PROBLEM STATEMENT:
According to the post on eigenvectors and eigenvalues, what word did the writer say in place of every Greek letter when reading?

EXCERPT TO READ:
Sunday, November 28, 2010

My Math Alphabet: E is for Eigenvectors and Eigenvalues

E is for Eigenvectors and Eigenvalues


This post is about fear.


Part 1. Fear.
Those words, 'eigenvector' and 'eigenvalue', sounded scary to me for years. I expected the concepts they reference to be hard. And so they were hard. These words / concepts come up in a course called linear algebra. The rest of the course was easy for me, but I struggled with these 'eigen' ideas. So when I was preparing to teach linear algebra for the first time, I got nervous again. It took a while to embrace the idea. Now that stuff doesn't seem so hard. But I remember that the word threw me off, and I know to take it easy when I teach it.

Square roots throw off my algebra students, partly because there's a weird new symbol involved. And partly because the concept that goes with it doesn't mean much to them. (I should have started more slowly than I did this semester, with finding sides of squares that have various areas. I'm kind of zipping through roots and rational expressions, because I wanted to focus more on our last book chapter, using the quadratic formula and graphing parabolas.) They know the √81 is 9, but if they're trying to simplify √162, they'll correctly write √81*2, and then proceed to change that √81 into √9, and then into a 3. It's all just moves in a game that they don't quite understand. And the game is scary.

I remember being very uncomfortable with Greek letters in my first calculus course. There were way too many of them. How was I supposed to memorize twenty-something new symbols?! So I'd read things by saying squiggle every time I saw a Greek letter. That doesn't work if there's more than one of them in the statement you're trying to read. I still slow way down when I try to read things with unfamiliar Greek letters. (Alpha, beta, gamma, delta, and theta are fine. Phi and mu are ok. I'm too lazy to go find the command to write them properly.)

PROVIDED INFORMATION:
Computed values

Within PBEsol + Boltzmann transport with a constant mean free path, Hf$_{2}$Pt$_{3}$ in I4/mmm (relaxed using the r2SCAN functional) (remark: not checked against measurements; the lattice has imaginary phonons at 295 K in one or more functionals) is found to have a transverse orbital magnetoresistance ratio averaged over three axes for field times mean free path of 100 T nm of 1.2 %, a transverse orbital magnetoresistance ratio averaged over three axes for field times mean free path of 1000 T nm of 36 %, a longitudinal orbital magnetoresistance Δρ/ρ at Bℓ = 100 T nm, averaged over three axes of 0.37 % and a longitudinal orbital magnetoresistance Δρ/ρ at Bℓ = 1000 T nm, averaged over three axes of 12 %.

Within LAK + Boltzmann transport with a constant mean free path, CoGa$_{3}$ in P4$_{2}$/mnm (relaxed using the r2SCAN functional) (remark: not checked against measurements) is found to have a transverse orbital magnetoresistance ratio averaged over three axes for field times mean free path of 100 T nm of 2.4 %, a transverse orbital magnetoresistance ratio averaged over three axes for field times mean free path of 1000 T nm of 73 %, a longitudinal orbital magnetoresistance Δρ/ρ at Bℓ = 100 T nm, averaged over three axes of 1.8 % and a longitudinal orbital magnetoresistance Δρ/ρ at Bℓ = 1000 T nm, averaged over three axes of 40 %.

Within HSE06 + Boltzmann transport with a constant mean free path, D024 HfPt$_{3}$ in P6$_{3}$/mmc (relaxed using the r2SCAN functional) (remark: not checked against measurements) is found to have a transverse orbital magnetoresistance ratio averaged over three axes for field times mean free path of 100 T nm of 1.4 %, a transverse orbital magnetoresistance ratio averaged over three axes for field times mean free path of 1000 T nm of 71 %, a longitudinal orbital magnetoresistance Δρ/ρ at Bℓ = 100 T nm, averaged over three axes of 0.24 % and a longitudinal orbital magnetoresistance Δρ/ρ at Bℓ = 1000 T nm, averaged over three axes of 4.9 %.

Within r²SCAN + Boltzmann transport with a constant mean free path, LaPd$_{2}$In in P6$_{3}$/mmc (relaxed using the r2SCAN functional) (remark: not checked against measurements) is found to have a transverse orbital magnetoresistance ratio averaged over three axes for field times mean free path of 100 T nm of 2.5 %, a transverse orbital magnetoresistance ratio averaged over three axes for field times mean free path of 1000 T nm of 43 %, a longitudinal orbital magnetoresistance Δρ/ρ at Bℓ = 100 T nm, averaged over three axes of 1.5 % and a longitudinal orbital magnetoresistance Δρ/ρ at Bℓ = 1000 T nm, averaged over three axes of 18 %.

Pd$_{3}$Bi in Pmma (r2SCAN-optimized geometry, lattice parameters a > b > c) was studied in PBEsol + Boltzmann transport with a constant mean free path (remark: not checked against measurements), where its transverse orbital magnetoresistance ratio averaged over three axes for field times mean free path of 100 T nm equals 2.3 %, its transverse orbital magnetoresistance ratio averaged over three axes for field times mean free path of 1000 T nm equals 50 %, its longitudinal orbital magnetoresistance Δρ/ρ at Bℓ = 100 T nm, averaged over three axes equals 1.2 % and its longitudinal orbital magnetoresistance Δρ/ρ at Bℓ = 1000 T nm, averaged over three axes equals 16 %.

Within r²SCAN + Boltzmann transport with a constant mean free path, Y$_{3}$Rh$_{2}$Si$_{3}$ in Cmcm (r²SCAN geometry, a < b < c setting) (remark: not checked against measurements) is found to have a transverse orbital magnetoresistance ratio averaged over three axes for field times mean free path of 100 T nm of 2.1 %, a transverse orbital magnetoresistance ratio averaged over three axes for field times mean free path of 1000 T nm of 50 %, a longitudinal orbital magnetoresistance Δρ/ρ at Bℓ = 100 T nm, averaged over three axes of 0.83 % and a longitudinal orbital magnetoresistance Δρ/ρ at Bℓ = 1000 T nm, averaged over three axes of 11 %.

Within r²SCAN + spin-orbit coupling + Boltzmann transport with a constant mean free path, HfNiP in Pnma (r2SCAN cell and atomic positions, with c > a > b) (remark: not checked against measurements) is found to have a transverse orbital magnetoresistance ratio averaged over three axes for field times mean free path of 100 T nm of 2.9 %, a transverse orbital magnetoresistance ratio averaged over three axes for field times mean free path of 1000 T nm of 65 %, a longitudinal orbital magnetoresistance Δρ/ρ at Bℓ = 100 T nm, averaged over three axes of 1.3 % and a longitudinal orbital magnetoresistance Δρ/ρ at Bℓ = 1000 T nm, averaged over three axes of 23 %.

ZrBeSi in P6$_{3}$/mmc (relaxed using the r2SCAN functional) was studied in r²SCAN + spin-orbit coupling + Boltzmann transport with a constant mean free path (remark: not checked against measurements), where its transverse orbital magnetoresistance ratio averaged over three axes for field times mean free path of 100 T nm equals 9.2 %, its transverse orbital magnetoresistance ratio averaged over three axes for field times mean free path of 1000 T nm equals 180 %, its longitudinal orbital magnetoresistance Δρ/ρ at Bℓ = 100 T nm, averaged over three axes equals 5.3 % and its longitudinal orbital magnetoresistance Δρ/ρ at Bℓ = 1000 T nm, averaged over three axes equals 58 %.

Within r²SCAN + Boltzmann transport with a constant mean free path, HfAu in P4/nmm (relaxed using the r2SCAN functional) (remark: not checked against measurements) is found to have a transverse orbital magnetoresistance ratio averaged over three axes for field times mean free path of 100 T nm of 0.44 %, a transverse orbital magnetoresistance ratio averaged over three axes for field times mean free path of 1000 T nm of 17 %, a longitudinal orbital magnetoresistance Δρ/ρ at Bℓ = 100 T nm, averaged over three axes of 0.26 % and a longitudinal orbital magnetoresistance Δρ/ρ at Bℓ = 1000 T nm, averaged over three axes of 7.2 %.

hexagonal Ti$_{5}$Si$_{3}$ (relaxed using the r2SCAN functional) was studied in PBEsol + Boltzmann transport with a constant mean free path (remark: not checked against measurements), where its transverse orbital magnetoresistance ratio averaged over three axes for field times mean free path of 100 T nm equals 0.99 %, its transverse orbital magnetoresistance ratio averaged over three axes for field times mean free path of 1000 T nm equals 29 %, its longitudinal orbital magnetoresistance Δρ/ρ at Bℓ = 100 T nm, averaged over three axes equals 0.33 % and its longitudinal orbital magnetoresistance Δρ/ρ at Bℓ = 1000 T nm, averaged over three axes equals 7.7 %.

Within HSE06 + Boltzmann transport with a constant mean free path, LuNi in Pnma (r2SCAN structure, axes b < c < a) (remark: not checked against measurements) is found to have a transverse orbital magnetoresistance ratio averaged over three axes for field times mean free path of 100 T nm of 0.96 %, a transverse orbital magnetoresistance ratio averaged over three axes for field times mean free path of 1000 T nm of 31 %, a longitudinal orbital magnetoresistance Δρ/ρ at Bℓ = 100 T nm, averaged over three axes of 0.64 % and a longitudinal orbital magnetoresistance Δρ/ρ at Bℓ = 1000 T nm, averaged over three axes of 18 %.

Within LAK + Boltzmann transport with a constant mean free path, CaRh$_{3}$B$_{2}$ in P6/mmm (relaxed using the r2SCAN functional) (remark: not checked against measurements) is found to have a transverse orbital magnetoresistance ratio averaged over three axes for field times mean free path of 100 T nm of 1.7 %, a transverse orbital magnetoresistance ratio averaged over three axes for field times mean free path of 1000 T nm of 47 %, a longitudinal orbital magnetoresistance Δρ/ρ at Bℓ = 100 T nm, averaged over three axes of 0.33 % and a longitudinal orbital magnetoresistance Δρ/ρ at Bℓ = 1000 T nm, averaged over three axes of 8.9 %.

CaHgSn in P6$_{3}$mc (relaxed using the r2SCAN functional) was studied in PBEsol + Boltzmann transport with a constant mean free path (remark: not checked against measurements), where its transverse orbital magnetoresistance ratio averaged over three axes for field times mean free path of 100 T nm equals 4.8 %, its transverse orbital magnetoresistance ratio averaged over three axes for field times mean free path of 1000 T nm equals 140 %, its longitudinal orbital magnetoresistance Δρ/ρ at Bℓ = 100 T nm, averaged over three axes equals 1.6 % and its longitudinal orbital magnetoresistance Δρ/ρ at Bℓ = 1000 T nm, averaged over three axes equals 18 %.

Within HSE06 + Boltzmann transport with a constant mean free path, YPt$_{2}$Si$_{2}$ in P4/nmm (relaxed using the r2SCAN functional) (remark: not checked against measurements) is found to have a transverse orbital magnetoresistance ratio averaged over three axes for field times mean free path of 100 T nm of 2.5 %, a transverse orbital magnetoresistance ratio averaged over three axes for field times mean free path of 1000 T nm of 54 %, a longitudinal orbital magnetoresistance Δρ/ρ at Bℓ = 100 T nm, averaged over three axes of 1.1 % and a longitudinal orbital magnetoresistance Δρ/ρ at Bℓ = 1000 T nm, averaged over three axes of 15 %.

THE ANSWER:
Squiggle